About two hours before sitting down to write this essay, I was walking down Smith Street in Brooklyn on my way to the barbershop. I was wearing a Liverpool Football Club tracksuit, which I wear every day around the neighborhood. My wife thinks I look like a douche bag, but I think I know better.

As I came to one corner, I saw a guy smoking a cigarette on the sidewalk, wearing a faded Liverpool t-shirt—it was sort of nasty looking, a muddy red and gray blur caused by too much time in the washing machine at the wrong temperature. We caught each other’s eye at the same moment and (oddly) both pointed at each other with our right-hand index fingers, then immediately slipped into intense conversation.

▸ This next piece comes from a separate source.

Simulation summary

gaseous MoBr5 by PBE0-D3(BJ) => shortest Mo-Br distance (centre to ligand) 2.328 Å, longest Mo-Br distance (centre to ligand) 2.433 Å, intrinsic atomic orbital charge on the central Mo 0.98 e, Bader charge on the central Mo 1.75 e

We talked about the final weeks of a hugely exciting but harrowing English Premiership season, about how Liverpool failed to win the Premiership, about how we panicked against Chelsea and choked against Crystal Palace, the moments of transcendence entirely the other guys’. Then we talked about whether we would keep our star player, the Uruguayan Luis Suárez, from going to play for Real Madrid and about who else might be leaving Liverpool between now and the start of the new club season in August, when we get to do it all over again. The conversation lasted for about three minutes, at the end of which, we finally introduced ourselves and shook hands, saying hello/goodbye.

I made it to the barbershop and fell right into another football conversation, like a left back completing a long give and go. Daniel and Gabriel—the barbers—are cousins and both orthodox Jews from Uzbekistan. Your natural diehard fans, in other words. We mused about England’s chances in the Cup, with a first game against Italy in the Amazonian jungle on June 14. We are rubbish, I said. What about Wayne Rooney? Daniel said. What about bloody Rooney? I said—was all I needed to say. They’d been watching, too; they knew what I meant.